The hold time of the LN2 tank was measured to be 50 hours bare, not connected to the dewar. This is shorter than hoped for under no external load and gives urgency to full-scale thermal tests scheduled for next quarter.

CCD MOSAIC
During Q21 we created and tested a microscope facility for measuring the planarity of individual CCDs and mosaics. In Q22 we will clean this facility and move it into our clean room for use in the assembly of an "engineering" mosaic. A detailed task list and procedures for achieving these assemblies is being created. The fixtures for carrying out these assemblies have been designed and are being fabricated. This work was greatly helped by a visit by Kirk Gilmore to Hawaii to observe Gerry Luppino's process for assembling his 8K x 12K mosaic camera.

We experimented with methods of machining the molybdenum block pads that the CCD packages mount to and have developed some strategies to deal with the height and parallelism of the blocks.

TV GUIDER
Our suggestion to CARA that the Photometrics TV cameras used by ESI and DEIMOS can be operated satisfactorily in shutterless mode was tested at Keck and worked well on ESI. This mode will reduce wear on the costly and unreliable shutter mechanism by about a factor of 10.

2.3 Detectors

The Detector Lab continued to test devices from MIT/LL lots 9 and 10. A distribution of the first half of these lots will occur in November ( Did not occur until February ). The latter half of both lots will be delayed by work on high-rho lot 14 devices at MIT/LL. The first lot 14's were tested and found to be generally good but with peak QE of only 60% whereas 80% was expected. MIT/LL traced the problem to improper processing of the AR coating, which had too little O in the TiO layers. Fabrication of lot 14 has stopped while the problem is being investigated.
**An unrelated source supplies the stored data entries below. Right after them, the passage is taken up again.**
Formula	Symmetry	Theory	Result
Ba9Sr6Sb5P5	P31m	ML-r2SCAN+rVV10 and r2SCAN	⟨ħω_LO⟩ 21.0 meV
tetragonal La<sub>13</sub>FeSn<sub>5</sub>Pt<sub>2</sub>	I4/mmm	ML-r²SCAN	lowest bare plasma energy over all polarisations 1.45 eV
Cu3Mg3(AsO4)4	P21/c	ML-r²SCAN	energy separation to the next conduction band of the same spin 0.01 eV
Tl2CoBrCl3	Amm2	ML-r2SCAN+rVV10 shifted to the HSE06 gap	long-wavelength refractive index 2.01
Cs₂ReICl₅	I4mm	ML-r2SCAN+rVV10	valence band DOS mass 4.0 m_0
TmB3P2O11	P-1	ML-r²SCAN	κ<sub>L</sub>,min 1.80 W/(m K)
triclinic Li<sub>7</sub>Ti<sub>5</sub>O<sub>12</sub>	P1	ML-r2SCAN+U	pressure coefficient of the band gap dE_g/dP -26 meV/GPa
monoclinic Ti<sub>4</sub>Th<sub>3</sub>N	C2	ML-r²SCAN	P-wave velocity V<sub>P</sub> 4.20 km s⁻¹
MnTiO4	Imma	ML-r2SCAN+U	phonon free energy at 600 K -12 meV atom⁻¹
monoclinic Zn<sub>6</sub>Cu<sub>25</sub>Sb<sub>5</sub>P<sub>4</sub>	P2/c	ML-r²SCAN	Q<sub>LSP</sub> (−ε′/ε″) at 633 nm 0.24
hexagonal Hf<sub>2</sub>Mg<sub>12</sub>Zn<sub>5</sub>Pd	P-62m	ML-r²SCAN	smallest principal plasma frequency 2.98 eV
cubic Ir<sub>3</sub>Si(100) covered by cubic CoSi(110), lattice match 3	-	ML-r2SCAN+rVV10	shortest nearest-neighbor distance across the interface 2.28 Å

A fitted model's guesses for materials that may not exist (not simulated directly).

* BaMn3O6 in C2: ML-DFT (r2SCAN) hole mass 5.1 m_e
* LiCu(SeO$_{4}$)(OH) in P2$_{1}$/m, No. 11: ML-DFT (r2SCAN) hole mass 9.1 m_e
* B$_{23}$H$_{22}$BrN$_{3}$O$_{3}$ in P1, No. 1: ML-r2SCAN+rVV10 hole mass 18.6 m_e
* Ba$_{2}$RuSeO$_{4}$ in P$\bar{1}$, No. 2: ML-r2SCAN+rVV10 hole mass 6.4 m_e
* C$_{12}$H$_{15}$FN$_{2}$O$_{4}$ in C2, No. 5: ML-r2SCAN+rVV10 hole mass 10.6 m_e
* La$_{2}$HgSeSF$_{4}$ in R$\bar{3}$m, No. 166: ML-DFT (r2SCAN) hole mass 1.61 m_e
* Al$_{18}$Zn$_{11}$In$_{3}$Te$_{12}$RhO$_{32}$ in Cmcm, No. 63: ML-DFT (r2SCAN) hole mass 2.12 m_e
* CsSrHf$_{6}$N$_{9}$ in P312, No. 149: ML-DFT (r2SCAN) hole mass 1.12 m_e
* Lu2ZnCrO6 in P-42m: ML-r2SCAN+U hole mass 5.1 m_e
* CrGeS$_{3}$ in P2$_{1}$/m, No. 11: ML-r2SCAN+rVV10 hole mass 1.04 m_e
* Sr$_{2}$SBr$_{2}$ in Ibam, No. 72: ML-r2SCAN, averaged at 300 K, over all directions mean hole mass 2.02 mₑ
* tetragonal NH4ReS4 in I4_1/a, #88: ML-r2SCAN+rVV10 hole mass 3.7 m_e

V₂₃Bi₆ (space group P2₁/m, No. 11)
functional: ML-r2SCAN meta-GGA
remark: without LO-TO splitting
top optical phonon: 326 cm⁻¹

Ba₆SrHf(BO₃)₆ (space group R-3, No. 148), Nb substituting for Hf
functional: ML-HSE06 hybrid DFT
remark: further charges may be stable
transition level above valence band (0/-1): 4.1 eV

# Approximate values from a learned model for possibly hypothetical materials

Calculations on Nb2Co3Pt4 [C2/m, monoclinic] with ML-r2SCAN yield a maximum plasma frequency of 3.52 eV.

With ML-r2SCAN, we obtain for Ni2Zn3 [P-31m, trigonal] a lateral contraction ratio ν of 0.344.

With ML-r2SCAN, we obtain for La4Y4Se9S3 [Pna2_1, orthorhombic] a maximum IR mode intensity of 1193 km/mol.

With ML-r2SCAN, we obtain for BaV4P12 [Im-3] a figure of merit ρ0λ of 53.7 ×10⁻¹⁶ Ω m².

With ML-r2SCAN+rVV10, we obtain for CuScSe3 [R-3] a vibrational free energy F_vib at T = 200 K of 0.0 meV per atom.

Calculations on LuCuIn2 [Cm, monoclinic] with ML-r2SCAN yield a vibrational free energy F_vib at T = 50 K of 19.1 meV per atom.

Calculations on Ca3Zr2O6 [I4/mmm, tetragonal] with ML-r2SCAN yield a density of states at the Fermi level of 0.127 per eV per atom.

Calculations on ordered Hf0.25Ti0.75Mn [Cmmm, orthorhombic] with ML-r2SCAN yield an αs (opaque sample) of 42.5 %.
Task: estimate the ML-r2SCAN+rVV10 with HSE06 band edges result for Br_{Se} in AgInP2Se6 (P-31c) (at the chemical potential limit most favorable to the defect) (remark: further charges may be stable).
Answer: formation energy with Fermi level in mid gap 1.10 eV

Q: What does ML-r²SCAN give for LaIr5 on Ge(110)?
A: The interface energy is -0.80 J/m².

Q: What does ML-r²SCAN give for Ca3Cu4Zn2 (C2/m)?
A: The shear modulus is 21.0 GPa.

Q: What does ML-r2SCAN with HSE06 band edges give for Ge (001) covered by Ti3Pt (remark: this method failed a lab check)?
A: The electron barrier is 0.44 eV.

Q: What does ML-r²SCAN give for Be4Mg6O19 (I23)?
A: The bulk modulus is 128 GPa.

Task: estimate the ML-r²SCAN result for glassy Si–Ti–Al–O (27.6 at.% Si, 4.4 at.% Ti, 1.7 at.% Al and 66.4 at.% O) (remark: a learned potential made the glass).
Answer: estimated gap with tail states 3.62 eV

Q: What does ML-r²SCAN give for BaMg2Pd (Cmcm)?
A: The bulk modulus is 32.6 GPa.

Task: estimate the ML model of a learned potential result for glassy Si–Sc–Al–O–N (21.4 at.% Si, 9.6 at.% Sc, 7.3 at.% Al, 48.7 at.% O and 13 at.% N).
Answer: density 2.86 g/cm³

Task: estimate the ML-r2SCAN0 result for Lu4Mg3O9 (P21/c) (remark: without LO-TO splitting).
Answer: highest zone-center phonon 730 cm⁻¹

Q: What does ML-r²SCAN give for BaReSiSb3P (R-3m)?
A: The shear modulus is 33.8 GPa.

Task: estimate the ML-r2SCAN+rVV10 result for K2AuICl6 (I4/mmm).
Answer: electron effective mass 0.40 electron masses

Q: What does ML-r²SCAN give for Mn3SiGe7Mo21 (Cmcm) (remark: without LO-TO splitting)?
A: The highest zone-center phonon is 341 cm⁻¹.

Estimates, from a fitted model

# ML-estimated electrical resistivity [μΩ cm]; ML-estimated Debye temperature θ_D [K]
Ru0.9Os0.1 = 9.4 530
LaCo0.07Pb0.93 = 155 160
Ti4.95V0.05Se6 = 354 330
Tl2Mo3Rh = 66 250
GdCo2B2C = 54 490
V6C5O = 75 780
Na0.5Al0.98Si1.5Ga0.014 (P4/nmm) = 137 410
Gd3MnC = 306 230
Hf4ORh2 = 276 180
Er2Rh2Pb = 38.6 200
Sm2CoGe2 = 128 310
Nb3W2 (C2/m) = 9.7 310
Ga3Al4Rh4 = 32.5 420
AlMn6Ge6 = 139 480
MnO2Pd (R-3m) = 14.2 390
Ca3Sn13Ge4 = 52 200
Co3Mn2Te2 = 133 270
BaCr2Sb2 = 106 220
Ba3ZnO = 172 160
ErSiPt3 (P4mm) = 79 250
NiGa2Sb2 = 35.1 270
RhB2 = 27.6 590
Pr3Ni2B2P0.73N2.19 (I4/mmm) = 78 330
Pd1.9Cl0.1Pb0.951 = 49.2 190
SmIr9B4 (I4/mcm) = 91 310
Ta0.1Nb0.9Si0.964 = 53 510
Dy2Ga4Fe = 85 320
Fe7Co = 12.1 440
DyFe2Si2 = 87 420
OsP = 98 380
neodymium diantimonide (NdSb2) = 110 220
SnGePt5 = 70 240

Estimates, from a fitted model

Columns: ML-estimated forbidden gap [electron-volts]; ML-estimated thermal conductivity [W/(cm K)]
K0.97Rb0.28Bi7.25Pb3.5S15 is 1.02 0.0065
cubic Ga0.9In0.1V4S8 [F-43m] is 0.24 0.0224
Cu2Ge0.99Si0.01Se3 is 0.86 0.0160
Zn0.96Sb0.04O is 3.28 0.147
Li2SnTe0.92Cr0.08O6 is 3.39 0.0491
CsAl2AgS4 is 3.39 0.0079
Ni0.99Zn0.01I2O6 is 3.55 0.0199
Cd4Be3Ge3SO12 is 3.94 0.0408
Cs2LiScI6 is 3.16 0.00488
Sr4CuSb2SeO13 is 2.95 0.0233
GaHoTe3 is 0.81 0.0102
AlAs0.1P0.9 is 2.33 0.257
Pb0.96Ag0.04Se is 0.27 0.0140
Al0.1176La0.0024Ga0.38In0.5P is 2.04 0.074
NaErCdTe3 is 1.70 0.0083
cubic Pb0.84Sr0.16Se [Fm-3m] is 0.59 0.0092
Sn(SiAs)3 is 1.02 0.0475
CaPO2N is 5.80 0.0395
Ba2NiSO6 is 3.94 0.0251
EuScAgS3 is 1.78 0.0110
TaAg3Se4 is 2.26 0.0097
TiH8O8 is 4.18 0.0166
RbSbTe1.6S0.4 is 0.78 0.00450
Sr2CuSO6 is 2.79 0.0244
Rb2.92Cs0.08Ag9P4Se16 is 1.99 0.00313
BaNb2V2O11 is 2.09 0.0217
SrSbO2I is 3.23 0.0120
Sn0.33Ca0.67S is 2.31 0.0163
SnSeO is 1.49 0.053
Sr5Sb4Mo2O17 is 3.04 0.0133
Ta2ZnTe6 is 0.24 0.0170
Sb0.9118Bi0.0582As0.95Se3.08 is 1.26 0.0064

Within ML-r2SCAN+U, TiCo₄PbO₉ (titanium cobalt lead oxide) (Cc) is found to have a mean electron effective mass of 4.0 electron masses.

a TaRh₃/InP(110) Schottky contact was studied in ML-r2SCAN meta-GGA, where its interface energy equals 0.44 J/m².

trigonal Ti₃O(0001)/InSe(0001) (P6̄m2) was studied in ML-r2SCAN+rVV10 with HSE06 band edges (remark: this method failed a lab check), where its electron barrier equals 0.62 eV.

amorphous Si74Zr14Ba12 oxide was studied in ML-r2SCAN with HSE06's shift (remark: a learned potential made the glass; this method failed a lab check), where its estimated Tauc gap equals 5.97 eV.

Within ML-r2SCAN+rVV10 with HSE06 band edges, spinel ZnAl₂S₄(100) grown on cubic CaSe(100) is found to have a valence offset (film less substrate) of -1.45 eV.

The (011) surface of Ca₆LuAl₅N₁₀ (calcium lutetium aluminum nitride) (Pnma) (from the bulk band edges) was studied in ML-r2SCAN meta-GGA, where its ionization potential equals 3.22 eV.

La₃Au₄Al₂ intermetallic (C2/m) was studied in ML-r2SCAN meta-GGA, where its plasma frequency equals 3.39 eV.

Within ML-r2SCAN+rVV10, amorphous La76Na24 oxide (remark: a learned potential made the glass) is found to have a Young's modulus of 65 GPa.

Sr2Al7Ge (P4mm) was studied in ML-r2SCAN meta-GGA, where its plasma energy in r2SCAN equals 4.57 eV.

Within ML-r2SCAN+rVV10 with HSE06 band edges, ZrSe₃ monolayer supported on Cu(111) (remark: this method failed a lab check) is found to have an electron barrier of 0.25 eV.

Fe₂CrC₂ (iron chromium carbide) (Cmmm) was studied in ML-DFT (PBEsol), where its resistivity at 300 K equals 35.5 μΩ cm.

Within ML-r2SCAN+rVV10, P63/mmc Mg(0001) on Pnma SrSnO3(010) (remark: this method failed a lab check) is found to have a work of separation of 2.44 J/m².

glassy SiAlLaON (18.5 at.% Si, 18.1 at.% Al, 2.8 at.% La, 44.8 at.% O and 15.7 at.% N) was studied in ML-r2SCAN meta-GGA (remark: a learned potential made the glass), where its formation energy equals -2.53 eV/atom.

NbCr4C2N (R-3m) was studied in ML-r2SCAN meta-GGA, where its plasma frequency equals 2.24 eV.

Within ML-r2SCAN with HSE06 band edges, Eu on Cu's site in CuNbS3 (Pnma) (in the growth that favours it most) (remark: further charges may be stable) is found to have a formation energy with Fermi level in mid gap of 1.50 eV.

amorphous SiO₂/HfO₂ with a mixed-oxide dipole layer (75% Ba, 25% Gd) was studied in ML-r2SCAN meta-GGA (remark: a learned potential made the glass; this method failed a lab check; the HfO2 is largely crystalline), where its threshold shift equals -1.159 V.

Within ML-HSE06 hybrid DFT, the (11̄1) surface of Sn₂Ge₂O₇ (P1̄) (from the bulk band edges) is found to have an ionization potential of 6.91 eV.

Within ML-PBE0, CaAlPaO5 (Cc) is found to have an estimated band gap of 6.04 eV.

V10CrGa4Pd24 (R32) was studied in ML-r2SCAN meta-GGA, where its estimated band gap equals 0.00 eV.

Within ML-r2SCAN meta-GGA, glassy hafnium zirconium boron oxide (Zr/(Hf+Zr+B) = 0.34, B/(Hf+Zr+B) = 0.25) (remark: a learned potential made the glass) is found to have a static dielectric constant of 16.9.

Bi₂Te₃ monolayer supported on ZrTe₂ was studied in ML-r2SCAN+rVV10 with HSE06 band edges (remark: this method failed a lab check), where its electron barrier equals -0.07 eV.

The (001) surface of AlCrO₃ (aluminum chromium oxide) (Pnma) was studied in ML-r2SCAN meta-GGA, where its ionization potential equals 5.69 eV.

Within ML-r2SCAN+U, TiNi₃O₅ (titanium nickel oxide) (Cccm) (absolute temperature 300 K) is found to have an isotopically pure lattice thermal conductivity of 13.6 W/(m K).

Within ML-r2SCAN+rVV10 with HSE06 band edges, orthorhombic SrHfO₃(010) grown on orthorhombic LaYO₃(100) is found to have a valence offset (film less substrate) of -0.25 eV.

{"compound": "Ac2Tl3Se2S3", "space_group": "R3, No. 146", "system": "carriers: electrons", "method": "ML-HSE06 with spin-orbit coupling where it matters", "electron band mass [m₀]": 1.2}
{"compound": "RbSrVSe4", "space_group": "P21/m, No. 11", "method": "ML-r2SCAN+rVV10", "electron band mass [m₀]": 1.9}
{"compound": "BeSi5C4N2", "space_group": "P-4m2, No. 115", "method": "ML-DFT (r2SCAN)", "electron band mass [m₀]": 0.4}
{"compound": "yttrium sulfate (Y2(SO4)3)", "space_group": "Pbcn, No. 60", "method": "ML-DFT (r2SCAN)", "electron band mass [m₀]": 3}
{"compound": "SrAl2As2O7", "space_group": "R-3, No. 148", "method": "ML-DFT (r2SCAN)", "electron band mass [m₀]": 1.6}
{"compound": "RbLiTiS3", "space_group": "C2/c, No. 15", "method": "ML-HSE06 with spin-orbit coupling where it matters, over all directions", "electron band mass [m₀]": 1.2}
{"compound": "KNaCa2Cl6", "space_group": "R3, No. 146", "method": "ML-r2SCAN+rVV10", "electron band mass [m₀]": 0.5}
{"compound": "BiAgO2", "space_group": "R-3m, No. 166", "method": "ML-DFT (r2SCAN)", "electron band mass [m₀]": 0.4}
{"compound": "C26H24Cd2Cl6O14", "space_group": "P-1, No. 2", "method": "ML-r2SCAN+rVV10", "electron band mass [m₀]": 8}
{"compound": "Sr4NiO5", "space_group": "C2/m, No. 12", "method": "ML-r2SCAN+U", "electron band mass [m₀]": 4}
{"compound": "KPbOF", "space_group": "F-43m, No. 216", "method": "ML-DFT (r2SCAN)", "electron band mass [m₀]": 0.8}
{"compound": "Hf4H2TlN5O6", "space_group": "P21/c", "method": "ML-r2SCAN+rVV10", "electron band mass [m₀]": 1.2}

ML-r²SCAN predicts that the (001) surface of LaGa2Al (C2/m) has a work function of 3.83 eV.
Properties predicted by machine learning for real and hypothetical materials (not calculations):

ML-r2SCAN meta-GGA run on interface between TaSn2 and AlN(000-1) finished: interfacial energy per unit area (γ_int) = 2.06 J/m^2
ML-r2SCAN meta-GGA run on interface between Mg2Cu and InGaP2(110) finished: interfacial energy per unit area (γ_int) = 0.09 J/m^2
ML-r2SCAN meta-GGA run on Zr2Pd on Si(111) finished: interfacial energy per unit area (γ_int) = -0.53 J/m^2
ML-r2SCAN meta-GGA run on interface between NiAl and Ga2AsSb(001) finished: interfacial energy per unit area (γ_int) = 1.24 J/m^2
ML-r2SCAN meta-GGA run on interface between TiNi2Ga and GaN(10-10) finished: interfacial energy per unit area (γ_int) = 1.01 J/m^2
ML-r2SCAN meta-GGA run on interface between ZrSi and AlGaN2(000-1) finished: interfacial energy per unit area (γ_int) = 0.64 J/m^2
ML-r2SCAN meta-GGA run on interface between AuAl2 and AlAs(110) finished: interfacial energy per unit area (γ_int) = 1.07 J/m^2
ML-r2SCAN meta-GGA run on interface between Ca2N and 6H-SiC(000-1) finished: interfacial energy per unit area (γ_int) = 1.05 J/m^2
ML-r2SCAN meta-GGA run on interface between ZrTe3 and c-BN(001) finished: interfacial energy per unit area (γ_int) = 3.94 J/m^2
ML-r2SCAN meta-GGA run on interface between Ir2Si and AlN(10-10) finished: interfacial energy per unit area (γ_int) = 1.90 J/m^2
ML-r2SCAN meta-GGA run on interface between Ti2N and ZnTe(110) finished: interfacial energy per unit area (γ_int) = 1.12 J/m^2
ML-r2SCAN meta-GGA run on YB2 on ZnSe(110) finished: interfacial energy per unit area (γ_int) = -0.03 J/m^2
ML-r2SCAN meta-GGA run on interface between PdAs2 and Ge(110) finished: interfacial energy per unit area (γ_int) = 0.79 J/m^2
ML-r2SCAN meta-GGA run on interface between Pd and H-terminated diamond(111) finished: interfacial energy per unit area (γ_int) = 0.48 J/m^2
ML-r2SCAN meta-GGA run on interface between Zr5Si3 and InP(110) finished: interfacial energy per unit area (γ_int) = -0.07 J/m^2
ML-r2SCAN meta-GGA run on interface between Nb3In and BeTe(110) finished: interfacial energy per unit area (γ_int) = 0.74 J/m^2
A fitted model's guesses for real and hypothetical materials (not calculations)

At the ML-r2SCAN meta-GGA level, the (110) surface of CdZn2Te3 (space group Cc) (from the bulk band edges) shows an ionization potential (IP) of 5.40 eV. According to ML-r2SCAN+rVV10, ZrTb7S12 (space group Pnnm) has a modulus of rigidity of 45.1 GPa. According to ML-r2SCAN+rVV10, amorphous In42Sn29Zn25Ge4 oxide (remark: a learned potential made the glass) has a modulus of elasticity of 110 GPa. At the ML model of a dielectric-dependent hybrid + spin-orbit coupling level, the Ba0.5Sr0.5HfO3/LaGa0.25Sc0.75O3 heterojunction, pseudomorphic on PrScO3(001) (remark: this method failed a lab check) shows an Ec(LaGa0.25Sc0.75O3) - Ec(Ba0.5Sr0.5HfO3) of 0.85 eV.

Learned estimates of DFT results for real and hypothetical materials (not simulated directly).

Formula & Functional & Remark & per-atom formation energy [eV per atom] \\
\hline
SiCaOxNy glass (Si:Ca = 62:38, O:N = 70:30) & ML-r²SCAN+rVV10 & a learned potential made the glass & -2.57 \\
amorphous Hf57Sc17Y14Zr12 oxide & ML-r²SCAN+rVV10 & a learned potential made the glass & -3.77 \\
amorphous Zr58La35B7 oxide & ML-r²SCAN+rVV10 & a learned potential made the glass & -3.66 \\
Y₀.₇Zr₀.₁₄Hf₀.₁₁Si₀.₀₅O₁.₆₅ glass & ML-r²SCAN+rVV10 & a learned potential made the glass & -3.77 \\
Properties predicted by machine learning for materials that may not exist (not simulated directly).

ML-r²SCAN run on Nb₈VSnCu₆ [F4̄3m] finished: Debye temperature of the mean phonon frequency = 324 K
ML-r²SCAN run on Mn₂FeS₄ [C2/m] finished: Debye temperature of the mean phonon frequency = 373 K
ML-r²SCAN run on In₃PdCa [I4mm] finished: Debye temperature of the mean phonon frequency = 207 K
ML-r²SCAN run on Pa₂TiO₇ [Pa3̄] finished: Debye temperature of the mean phonon frequency = 627 K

Tests of the FC devices have started and will continue through next quarter.

2.4 Software

The only DEIMOS-specific software-related activity in this quarter was Allen's completion of the assembly and test of the DEIMOS RAID disk array. This array is now fully operational and connected to the DEIMOS instrument computer (hostname celeste).

During Q21, most software effort continued to be directed towards ESI commissioning, documentation, and providing operational support to CARA staff on a variety of ESI software and hardware integration issues. This effort is finally winding down and should end with the last ESI engineering run in late November. Following that run, we plan no further work on ESI software other than to provide emergency bug fixes for any serious software problems that might arise. The DEIMOS software effort should begin to ramp up in November, with the bulk of our effort directed towards DEIMOS by December.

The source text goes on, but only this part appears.